Neural network with GRU for time series

Hi all,

I am pretty new to PyTorch 0.4. I am currently trying to write an algorithm that takes in a time series with 3 inputs (each time t has three corresponding input values x1, x2, x3) which represent noise channels, and predicts a final output y which is the sum of an unknown signal and a particular function of x1, x2 and x3. You can skip what follows and go directly to the question at the end if you want, but I will give some context.

I am currently using a custom RNN model made of a nn.GRU layer with tanh activation + nn.Linear with reLU activation function.
I am using the Adam optimizer in the following way, and have tried different values of learning rate (1e-2 down to 1e-6) and weight decay without success:

optimizer = torch.optim.Adam(model.parameters(), lr=learning_rate, betas=(0.9, 0.999), eps=1e-09, weight_decay=0.01)

With inputs x1, x2, x3 normalized, my loss function decreases to around 1 and then starts oscillating but the network output is orders of magnitude wrong.

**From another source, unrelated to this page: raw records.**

Relaxed structures from a DFT study of interstitial H near the interface of Al2O3 on Si(001)

They can include metastable forms and reference structures, such as a clean host or a free molecule. Learned potentials proposed many of the starting structures, and made any amorphous part.

A periodic cell (Al108H9O186Si208, charge +1), relaxed in HSE06:
511
Lattice="10.8885 10.8885 0 -10.8885 10.8885 0 0.0498 0.3116 31.9149" pbc="T T T"
O 1.42 4.23 0.063
O -6.875 7.066 0.14
O 4.019 7.088 0.115
O 1.428 15.121 0.081
Si 0.224 5.298 0.54
Si -5.781 5.909 0.545
Si 5.09 5.918 0.534
Si -4.891 10.428 0.499
Si 5.994 10.433 0.51
Si -2.523 13.462 0.536
Si 0.256 16.206 0.543
Si -2.528 2.597 0.561
Si -0.223 0.457 0.711
Si 2.539 3.188 0.714
Si 3.027 8.247 0.72
Si -3.163 8.771 0.655
Si 7.718 8.775 0.673
Si -0.193 11.347 0.68
Si 2.548 14.066 0.721
Si -7.869 8.209 0.754
Si -4.096 6.981 1.847
Si 1.371 6.961 1.814
Si 6.778 6.979 1.849
Si -4.022 12.229 1.838
Si 6.869 12.228 1.847
Si -1.35 15.08 1.841
Si -1.338 4.179 1.888
Si -1.401 9.713 1.884
Si 9.475 9.708 1.914
Si 1.379 17.833 1.877
Si 1.413 1.554 1.979
Si 4.091 4.343 1.985
Si -6.599 9.679 1.987
Si 4.295 9.672 2.002
Si 1.416 12.441 1.983
Si 4.104 15.22 1.989
Si -2.698 5.602 3.178
Si 0.026 8.323 3.178
Si -8.058 11.043 3.243
Si 2.835 11.043 3.246
Si -5.378 13.731 3.151
Si 5.515 13.724 3.165
Si -2.7 16.492 3.164
Si 0.022 19.214 3.205
Si -0.012 2.864 3.336
Si 2.698 5.663 3.318
Si -0.01 13.773 3.31
Si 2.72 16.528 3.345
Si -5.364 8.274 3.371
Si 5.526 8.274 3.385
Si -2.687 11.035 3.351
Si 8.192 11.037 3.373
Si -4.039 15.108 4.543
Si -4.039 4.221 4.553
Si 1.373 4.252 4.649
Si -1.338 6.967 4.565
Si -9.473 9.68 4.569
Si 1.411 9.677 4.557
Si -6.737 12.431 4.598
Si 4.15 12.427 4.606
Si -1.345 17.849 4.572
Si -1.332 1.51 4.701
Si -6.783 6.966 4.689
Si 4.093 6.962 4.682
Si -4.018 9.65 4.7
Si 6.868 9.644 4.717
Si -1.333 12.411 4.677
Si 1.369 15.134 4.657
Si 0.068 0.133 5.977
Si -2.704 2.901 5.994
Si 2.766 2.879 5.968
Si -5.396 5.565 5.96
Si 0.014 5.622 5.977
Si 5.489 5.566 5.951
Si -8.144 8.342 5.996
Si -2.651 8.293 6.013
Si 2.74 8.344 5.991
Si 8.237 8.289 6.023
Si 0.066 11.029 5.959
Si -5.405 11.054 5.99
Si 5.481 11.053 6
Si -2.704 13.79 5.985
Si 2.764 13.762 5.974
Si 0.014 16.509 5.982
Si 1.413 1.506 7.336
Si 4.13 4.23 7.323
Si -1.332 4.255 7.346
Si -4.041 6.929 7.339
Si 6.842 6.925 7.339
Si 1.392 6.972 7.344
Si -6.776 9.693 7.348
Si -1.286 9.68 7.334
Si 4.107 9.69 7.35
Si 9.604 9.671 7.346
Si 1.409 12.389 7.335
Si -1.335 15.14 7.345
Si 4.127 15.12 7.326
Si 1.392 17.86 7.347
Si -4.044 12.415 7.353
Si 6.843 12.414 7.36
Si 0.034 2.87 8.688
Si -2.68 5.599 8.72
Si 2.777 5.597 8.681
Si -5.403 8.313 8.688
Si 0.05 8.336 8.71
Si 5.482 8.311 8.688
Si -8.133 11.037 8.715
Si -2.654 11.042 8.688
Si 2.751 11.034 8.716
Si 8.235 11.04 8.693
Si -5.414 13.778 8.7
Si 0.032 13.756 8.688
Si 5.473 13.778 8.703
Si -2.683 16.485 8.719
Si 2.776 16.485 8.685
Si 0.053 19.22 8.719
Si 1.407 4.236 10.029
Si -4.017 9.672 10.036
Si 6.869 9.67 10.036
Si -6.766 12.405 10.039
Si 4.119 12.404 10.039
Si 1.404 15.122 10.029
Si -1.315 1.511 10.085
Si -4.042 4.235 10.065
Si -6.751 6.946 10.064
Si 4.136 6.944 10.065
Si -1.321 6.991 10.052
Si -9.491 9.682 10.094
Si 1.394 9.68 10.094
Si -1.316 12.399 10.085
Si -4.042 15.121 10.066
Si -1.323 17.875 10.054
Si -2.709 2.864 11.436
Si 2.747 2.854 11.389
Si -5.352 5.617 11.44
Si 0.049 5.62 11.366
Si -8.123 8.299 11.42
Si -2.674 8.328 11.441
Si 2.763 8.298 11.419
Si 8.213 8.326 11.441
Si -5.362 11.07 11.363
Si 5.524 11.069 11.362
Si 2.745 13.741 11.39
Si -2.71 13.751 11.437
Si -5.353 16.504 11.44
Si 0.048 16.506 11.368
Si 0.032 0.146 11.475
Si 0.031 11.033 11.476
Si -1.344 4.297 12.698
Si -6.699 9.69 12.668
Si 4.187 9.689 12.668
Si -6.725 15.072 12.693
Si 4.163 15.072 12.69
Si -1.346 15.183 12.701
Si 1.407 1.524 12.811
Si 1.385 6.938 12.78
Si 9.524 9.688 12.848
Si -4.055 12.379 12.832
Si 1.405 12.411 12.812
Si 6.833 12.378 12.829
Si 1.384 17.827 12.779
Si -3.983 6.968 12.851
Si -1.363 9.688 12.851
Si -3.984 17.855 12.851
Si 2.826 5.523 14.008
Si 2.825 16.412 14.007
Si -0.047 2.948 14.054
Si -5.359 8.425 14.101
Si 5.527 8.423 14.101
Si -8.024 10.995 14.057
Si 2.864 10.993 14.058
Si -0.047 13.835 14.056
Si -2.604 5.575 14.222
Si -0.007 8.279 14.164
Si -5.433 13.76 14.166
Si 5.454 13.76 14.162
Si -2.606 16.462 14.223
Si -0.008 19.169 14.161
Si -2.735 11.043 14.272
Si 8.153 11.043 14.269
Si -6.732 6.97 15.259
Si 4.158 6.968 15.261
Si 1.444 4.193 15.358
Si -9.441 9.671 15.355
Si 1.45 9.668 15.359
Si 1.444 15.082 15.357
Si -1.388 1.66 15.513
Si 4.105 12.37 15.549
Si -1.388 12.548 15.518
Si -4.046 15.09 15.529
Si 6.842 15.089 15.522
Si -6.783 12.369 15.55
Si -1.284 6.944 15.68
Si -4.114 9.689 15.707
Si 6.773 9.689 15.705
Si -1.286 17.833 15.678
Si 0.47 0.606 16.392
Si 0.472 11.493 16.393
Si -5.185 5.906 16.639
Si 5.703 5.906 16.645
Si 2.679 8.131 16.617
Si -8.728 13.176 16.556
Si 2.16 13.177 16.556
Si 2.677 19.023 16.612
Si 0.524 5.804 16.76
Si 0.523 16.695 16.757
Si -2.91 8.107 17.022
Si -2.928 13.619 17.042
Si 7.958 13.62 17.036
Si -2.911 18.997 17.02
Si -5.284 11.326 17.082
Si 5.603 11.326 17.08
O 1.573 17.908 17.147
O 1.574 7.017 17.152
O -4.033 6.917 17.278
O -4.035 17.809 17.284
O -3.915 12.275 17.503
O 6.973 12.275 17.499
H 0.161 0.318 17.823
H 4.928 5.35 17.77
O -7.302 8.718 17.798
O 3.592 8.707 17.804
H 0.165 11.204 17.824
H 4.929 16.237 17.764
O 2.181 2.357 18.22
O 0.443 5.043 18.211
O 2.178 13.247 18.219
O 0.441 15.936 18.208
O -2.371 8.757 18.393
O 8.519 8.762 18.387
O -2.608 3.346 18.469
O -2.603 14.231 18.476
O -5.681 11.267 18.719
O 5.207 11.268 18.718
Al 1.077 3.624 19.245
Al 1.067 14.514 19.242
O -9.403 10.034 19.289
O 1.487 10.032 19.293
Al -9.273 11.742 19.278
Al 1.61 11.741 19.276
Al -3.858 11.78 19.4
Al 7.031 11.782 19.395
Al -7.162 8.267 19.453
Al 3.727 8.264 19.46
O 2.513 4.667 19.6
O -5.464 7.609 19.614
O 5.424 7.6 19.639
O -2.101 11.495 19.605
O 8.787 11.498 19.6
O 2.503 15.554 19.602
O 0.353 2.052 19.689
O 0.347 12.941 19.684
Al 1.165 6.042 19.752
O -5.46 15.581 19.838
O 5.416 15.582 19.831
Al 1.162 16.931 19.752
O -2.973 5.612 19.856
Al -2.241 9.637 19.929
Al 8.648 9.636 19.924
O -2.963 16.494 19.872
Al -4.634 6.151 20.039
O 2.244 7.473 20.007
O 2.244 18.363 20
Al -3.26 3.775 20.136
O -0.198 7.196 20.095
Al -3.253 14.66 20.145
Al -4.622 17.036 20.065
O -0.196 18.088 20.101
O -3.98 10.171 20.316
O 6.914 10.172 20.313
O -4.3 13.179 20.32
O 6.581 13.181 20.311
Al 0.852 19.666 20.349
Al 0.854 8.776 20.356
Al -6.434 11.1 20.398
Al 4.449 11.108 20.398
O -7.979 11.943 20.489
O 2.903 11.946 20.49
Al -1.053 1.602 20.623
Al 3.914 4.421 20.582
O 0.301 4.665 20.583
Al -1.052 12.486 20.627
Al 3.906 15.307 20.581
O 0.285 15.558 20.578
Al -1.774 6.637 20.691
O -6.6 9.408 20.686
O 4.288 9.415 20.683
Al -1.765 17.516 20.708
O -0.723 9.615 20.814
O -0.726 20.507 20.811
Al -4.863 8.72 20.961
Al 6.022 8.733 20.959
O -2.816 8.108 21.081
O -2.816 18.99 21.081
O -1.82 3.133 21.152
O -1.815 14.016 21.165
O -6.743 13.919 21.638
O 4.137 13.917 21.638
O -4.771 6.602 21.791
O 6.129 6.581 21.817
O -5.665 11.62 21.92
O 5.23 11.617 21.918
O -0.28 0.923 22.044
O 3.418 5.486 22.016
O -0.271 11.809 22.04
O 3.412 16.377 22.013
Al -0.462 4.447 22.134
O 1.378 9.194 22.118
Al -8.046 12.77 22.056
Al 2.821 12.776 22.054
Al -5.027 13.382 22.065
Al 5.858 13.382 22.057
O -3.948 14.931 22.07
O 6.934 14.937 22.052
Al -0.452 15.313 22.14
O 1.373 20.086 22.109
O -1.805 5.697 22.221
O -1.793 16.58 22.241
O 1.552 3.081 22.396
O 1.538 13.983 22.391
Al -0.238 10.028 22.518
Al -0.243 20.916 22.514
O -4.677 9.132 22.732
O 6.217 9.129 22.729
Al 4.661 17.35 22.749
Al 4.666 6.452 22.767
Al -2.676 8.44 22.881
Al 8.2 8.432 22.88
Al -4.229 10.924 22.906
Al 6.668 10.925 22.903
O -3.525 12.549 22.919
O 7.372 12.549 22.903
Al -2.559 3.115 22.957
Al 2.175 4.629 22.971
Al -2.558 13.997 22.974
Al 2.181 15.516 22.977
Al -3.661 5.573 23.086
O 0.722 5.592 23.054
Al -3.659 16.454 23.107
O 0.724 16.471 23.06
O -0.89 8.302 23.187
O -0.898 19.186 23.181
O -6.903 7.964 23.253
O 3.994 7.955 23.264
O -2.551 10.207 23.263
O 8.338 10.198 23.277
O -8.694 11.74 23.318
O 2.181 11.754 23.324
O -0.812 3.171 23.423
Al -8.465 8.75 23.396
Al 2.435 8.754 23.408
O -0.813 14.044 23.441
Al 0.443 1.818 23.479
Al 0.436 12.685 23.502
Al 0.024 6.986 23.94
Al 0.014 17.865 23.927
O -3.228 7.146 23.951
O -5.595 13.612 23.982
O 5.307 13.614 23.969
O -5.398 16.45 24.013
O 5.493 16.459 23.987
O -3.225 18.034 23.971
O -0.144 10.819 24.244
O -0.135 21.69 24.244
O -2.922 4.351 24.297
Al -5.9 9.159 24.271
Al 4.989 9.165 24.278
O -2.915 15.236 24.318
O 2.986 4.137 24.439
O 3.001 15.025 24.442
O -5.185 10.816 24.489
O 5.735 10.816 24.493
O 1.475 7.826 24.573
O 1.467 18.705 24.557
O 3.203 9.733 24.734
Al -6.141 15.082 24.713
Al 4.768 15.088 24.699
O -7.715 9.7 24.77
Al 9.147 10.45 24.84
Al -1.755 10.473 24.838
Al -8.751 11.332 25.068
Al 2.153 11.317 25.079
Al -5.811 12.304 25.097
Al 5.094 12.304 25.083
O 1.047 2.047 25.274
O 1.062 12.934 25.29
O -0.621 6.155 25.354
O -0.609 17.042 25.364
Al -2.01 5.073 25.578
Al -3.479 7.679 25.633
O -5.165 8.291 25.645
Al -1.999 15.952 25.598
Al 7.414 7.674 25.655
O 5.728 8.293 25.658
O -2.327 9.038 25.706
O 8.601 9.016 25.736
O -7.445 12.448 25.69
O 3.463 12.444 25.675
Al 2.325 3.144 25.844
Al 2.358 14.012 25.837
Al 2.065 19.361 26.137
Al 2.013 8.438 26.189
O 8.562 11.443 26.22
O -2.351 11.476 26.196
O -3.152 6.109 26.439
O -9.46 10.247 26.43
O 1.445 10.22 26.442
O -6.409 15.206 26.494
O 4.534 15.226 26.477
O -3.141 16.988 26.461
O 1.845 4.881 26.587
O -5.022 12.882 26.586
O 5.892 12.886 26.564
O 1.889 15.771 26.61
O 3.492 18.324 26.744
O -1.021 4.234 26.804
O 3.481 7.421 26.762
O -0.99 15.118 26.818
Al 0.279 5.746 26.916
Al 0.32 16.623 26.89
Al 3.39 5.687 27.062
Al 3.457 16.593 27.055
O 0.815 7.515 27.181
Al -3.529 12.26 27.196
Al 7.367 12.253 27.196
O 0.843 18.44 27.164
Al -5.673 8.116 27.419
Al 5.187 8.105 27.423
Al -2.657 9.762 27.358
Al 8.221 9.768 27.363
O -3.638 8.297 27.686
O 7.266 8.292 27.695
Al -10.499 10.923 27.684
Al 0.421 10.869 27.749
O -8.167 13.739 27.728
Al -6.172 13.735 27.692
O 2.789 13.761 27.704
Al 4.759 13.751 27.68
O -0.945 9.735 27.944
Al -1.216 3.015 28.003
Al -1.202 13.882 28.007
O -0.925 20.641 27.995
Al -3.258 6.596 28.162
O -3.831 10.893 28.237
O 7.067 10.889 28.242
O 7.972 13.54 28.179
O -2.911 13.553 28.175
Al -3.281 17.478 28.181
O -0.267 1.553 28.324
O -5.224 6.538 28.252
O 5.668 6.536 28.273
O -0.267 12.421 28.345
Al -0.286 19.03 28.343
O -6.201 9.42 28.382
O 4.703 9.421 28.388
O -1.438 6.897 28.529
Al -0.237 8.147 28.467
O -1.451 17.799 28.548
O 0.508 5.212 28.682
O 0.535 16.16 28.666
Al 1.9 4.173 28.827
O 3.319 5.25 28.838
O -6.486 12.22 28.791
O 4.456 12.244 28.788
Al 1.929 15.098 28.76
O 3.345 16.171 28.83
O -9.149 10.881 28.943
O 1.812 10.966 28.935
Al -8.214 12.394 28.945
Al 2.729 12.445 28.945
O -5.278 14.659 28.955
O 5.624 14.668 28.959
Al -5.43 10.744 29.13
Al 5.463 10.748 29.139
O -2.916 5.235 29.287
O -2.896 16.126 29.315
Al 4.997 5.391 29.42
Al 5.022 16.289 29.418
Al -3.596 14.538 29.529
Al 7.304 14.535 29.539
Al -1.069 5.43 29.626
Al -1.037 16.313 29.614
O -0.998 3.524 29.695
O -0.948 14.438 29.693
O 1.666 13.626 29.839
O 1.633 2.669 29.882
O 0.568 8.623 29.861
O 0.433 19.394 29.944
Al -0.057 2.097 30.197
Al 0.002 12.986 30.174
Al -9.548 9.964 30.406
Al 1.415 9.963 30.376
H 0.272 18.627 30.552
O -5.203 10.905 30.848
O 5.71 10.909 30.855
O -10.545 11.299 31.044
O 0.429 11.355 31.039
O -5.374 16.445 31.036
O 5.525 16.456 31.038
O -3.346 14.042 31.14
O -0.409 17.076 31.098
O -0.594 6.022 31.176
H -2.693 8.704 31.188
H 8.209 8.712 31.209
O 7.537 14.062 31.164
O -8.38 9.466 31.485
O 2.615 9.611 31.509
H 3.384 13.749 31.542
H -7.504 13.754 31.543
O -1.1 2.005 31.891
O -1.094 12.889 31.878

My question regards the use of the module nn.GRU(input_size, hidden_size, n_layers, batch_first=False). I assume that in my case the input_size would be 3, dictated by the fact that for each time t I have x1(t), x2(t), x3(t). The hidden_size is equal to the nn.Linear input size and n_layers of my choice.
What should the input data format be when I call my model(…)? I have a matrix X of dimensions [n_input points, input_size], as an example say n_input_points=0:1000 and input_size=3, which I load with along with the targets y with a batch size of, say, 10 seconds each:

shape(X) = [10,100,3]
shape(y) = [10,100,1]

Am I correct to feed that Torch.Tensor input X to the GRU (with batch_first=False) ?